Advertising and its Interdependence with the Roots of Climate Change: Rethinking the Role of Agency to Address Global Warming

18:00 Tuesday 28 May




David Park (United States of America) 1

1 - Florida International University

The Intergovernmental Panel on Climate Change (IPCC) views the production and consumption of goods and services, aided by advertising, as key drivers of global warming through their contribution to greenhouse gas (GHG) emissions (Climate Change, 2014). These mechanisms exist within a historical global political and economic structure rooted in growth economic policies. The purpose of this paper is to identify and understand the manner in which advertising interacts with the main mechanisms (i.e. production, consumption and growth economics) of human-made climate change. It does this by synthesizing scholarship to trace the complex interrelations among these variables with the environmental crisis. Understanding these relationships within this context helps us understand the power dynamics among the mechanisms that influence global warming, as well as assists us in the development of future theoretical frameworks that connect advertising with the climate crisis. With limited time to reverse the trajectory of the crisis, often referred to as one of the most urgent problems facing humankind (Anderson, 2012; Hansen, 2009; Lewis & Boyce, 2009), it is hoped this paper can also inform new policies to assist in reversing the crisis’s trajectory.

This paper makes two arguments. First is that the manner in which advertising interacts with production, consumption, and growth economics, suggests these mechanisms are interdependent in their ability to influence global warming. This interdependence implies that significantly altering any one of the four mechanisms, would likely change the present teleology of the climate crisis. The second argument, which is premised on the first, is that there is a need for scholars to reassess the role of power-relations and agency within advertising. Its interdependence with the other mechanisms suggests that if modified, it has substantial aptitude to alter these mechanisms, and thus positively impact climate change.

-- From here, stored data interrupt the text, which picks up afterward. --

Computed values

1. C14 ReBe<sub>2</sub>: r2SCAN + Boltzmann transport (remark: this method missed its lab check) electrical resistivity due to phonon scattering at 673 K, current along a 43.1 μΩ-cm, ρ<sub>ph</sub> along the c axis at 673 K 29.5 μΩ-cm, average electrical resistivity over crystal directions at 673 K, phonon scattering only 37.4 μΩ-cm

Computed values

Calculations on the (0 6 1) surface of PdYSi₂ (space group Cmcm) with r²SCAN+rVV10 yield a specific surface energy of 1.39 J/m^2.
With r2SCAN, we obtain for the (01-11) surface of Co2PtAl3 (space group P-3m1) a specific surface energy of 2.12 J/m^2.
With r2SCAN, we obtain for the (301) surface of beta-Sn (space group I41/amd) (remark: perhaps lowered by a distortion) a specific surface energy of 0.49 J/m^2. Experiment gives Sn (I41/amd) a mean surface energy of 0.68 J/m² (solid at melting point).
With r2SCAN, we obtain for the (213̄0) surface of Al₅ZnAs₆ (space group P31m) a specific surface energy of 0.75 J/m^2.
Calculations on the (213̄0) surface of AlSb (space group P6₃mc) with r2SCAN yield a specific surface energy of 0.66 J/m^2.
With r2SCAN, we obtain for the (0 1 1) surface of FePr₂LiO₆ (space group P2₁/c) a specific surface energy of 1.14 J/m^2.
Calculations on the (101̄4) surface of SnHfAl₁₅La₁₅O₄₈ (space group R3) with r2SCAN yield a specific surface energy of 1.50 J/m^2.
Calculations on the (1 0 1) surface of orthorhombic CeBaO₃ (space group Pnma) with r2SCAN yield a specific surface energy of 0.83 J/m^2.
Calculations on the (11-21) surface of TlEu6Ag3Te14 (space group P63/mcm) with r²SCAN+rVV10 (remark: may be polar) yield a specific surface energy of 0.55 J/m^2.
With r2SCAN, we obtain for the (11-2) surface of Sr3UO6 (space group P21/c) a specific surface energy of 1.05 J/m^2.
Calculations on the (110) surface of C15 ZrCr2 (space group Fd-3m) (no spin) with PBEsol yield a specific surface energy of 2.93 J/m^2.
With r2SCAN, we obtain for the (110) surface of TaMo3 (space group Immm) a specific surface energy of 3.24 J/m^2.
Calculations on the (112̄3) surface of InCd₆Sb₄I₃ (space group R3) with r²SCAN+rVV10 (remark: may be polar) yield a specific surface energy of 0.46 J/m^2.
With r²SCAN+rVV10, we obtain for the (100) surface of Ag3Ge2Si3P6 (space group I-43m) (remark: may be polar) a specific surface energy of 1.18 J/m^2.
Calculations on the (1 0 0) surface of TaKSb₂O₆ (space group Pa3̄) with r2SCAN yield a specific surface energy of 0.60 J/m^2.
With r2SCAN, we obtain for the (1 0 0) surface of Zn₄CdRb₂As₄ (space group Cmcm) a specific surface energy of 0.37 J/m^2.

CaCu₂Zn₃ (space group P6/mmm), neutral copper vacancy (V_Cu), 36-site supercell, all Δμ = 0 relative to the elemental phases
functional: PBEsol
energy of formation: 0.82 eV

Hg3S2Se (space group Cm), neutral Se vacancy, 36-atom cell, from the pure elements
functional: r2SCAN
energy of formation: 1.53 eV

CaCu₆Pd₆ (space group C2/m), neutral palladium vacancy (V_Pd) (site 2 of 3), 26-site supercell, all Δμ = 0 relative to the elemental phases
functional: LDA
remark: doubtful: it includes the strain energy of another functional's geometry
energy of formation: 1.97 eV

Ge₂SSb₄Te₇ (space group Cm), neutral tellurium vacancy (V_Te) (site 2 of 7), 42-site supercell, all Δμ = 0 relative to the elemental phases
functional: LDA
remark: doubtful: it includes the strain energy of another functional's geometry
energy of formation: 1.74 eV

Ge₂HfNi₂ (space group P4/nmm), neutral nickel vacancy (V_Ni) (5-fold site), 40-site supercell, all Δμ = 0 relative to the elemental phases
functional: r2SCAN
energy of formation: 1.22 eV

In3Ga3SeTe5 (space group Cm), neutral Ga vacancy (site 3 of 3), 36-atom cell, from the pure elements
functional: OFR2
remark: doubtful: it includes the strain energy of another functional's geometry
energy of formation: 2.11 eV

NaCl-type InTe, neutral indium vacancy (V_In), 32-atom host supercell, In-rich regime
functional: r2SCAN
energy of formation: 0.38 eV

Pd₃Pt₃Zn (space group P6₃/m), neutral platinum vacancy (V_Pt), 28-site supercell, all Δμ = 0 relative to the elemental phases
functional: HSE06
remark: doubtful: it includes the strain energy of another functional's geometry
energy of formation: 0.97 eV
- YSc₂InN₄ (Cmmm, No. 65), cadmium-on-indium substitution (Cd_In), 1 in 6: r2SCAN substitutional energy 1.91 eV
- LiF₂H (R3̄m, No. 166), oxygen-on-fluorine substitution (O_F), 1 in 16: r2SCAN substitutional energy 4.25 eV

Computed values

Task: estimate the r²SCAN+rVV10 result for ZrRb2Cl4F2 (#12).
Answer: distance to the next valence band 0.04 eV

Q: What does r2SCAN meta-GGA give for NbGa2LiO6 (#15)?
A: The distance to the next valence band is 0.24 eV.

Q: What does r2SCAN meta-GGA give for MnNa4N3 (#15)?
A: The distance to the next valence band is 0.11 eV.

Task: estimate the r2SCAN meta-GGA result for PdNaPS4 (#140).
Answer: distance to the next valence band 0.44 eV

Task: estimate the r2SCAN meta-GGA result for Y3PO3 (#12).
Answer: distance to the next valence band 0.04 eV

Task: estimate the r²SCAN+rVV10 result for MgSrTe2 (#166).
Answer: distance to the next valence band 0.09 eV

Task: estimate the r²SCAN+rVV10 result for C8H6S2 (#14).
Answer: distance to the next valence band 0.15 eV

Q: What does r2SCAN meta-GGA give for BaC2O4 (#2)?
A: The distance to the next valence band is 0.11 eV.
{"formula": "UAuBi₂", "sg": "#129", "xc": "r2SCAN meta-GGA", "theoretical band gap [eV]": 0.00}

This paper begins by briefly defining advertising and ecology, which helps inform how capitalism, as a historic mode of production, cultivated the operationalization of contemporary advertising. It next defines and traces the relationships between advertising and the other main man-made mechanisms (production, consumption, and growth economics) that influence global warming. The trajectory of how these relationships negatively affect the environment in both the industrial and the postindustrial digital eras are then discussed. Last, this paper contributes to theory building by highlighting the complex relationships among variables (Donohew & Palmgreen, 1989; Reynolds, 1971) that connect advertising with environmental degradation, while informing new strategies and policies to address the climate crisis.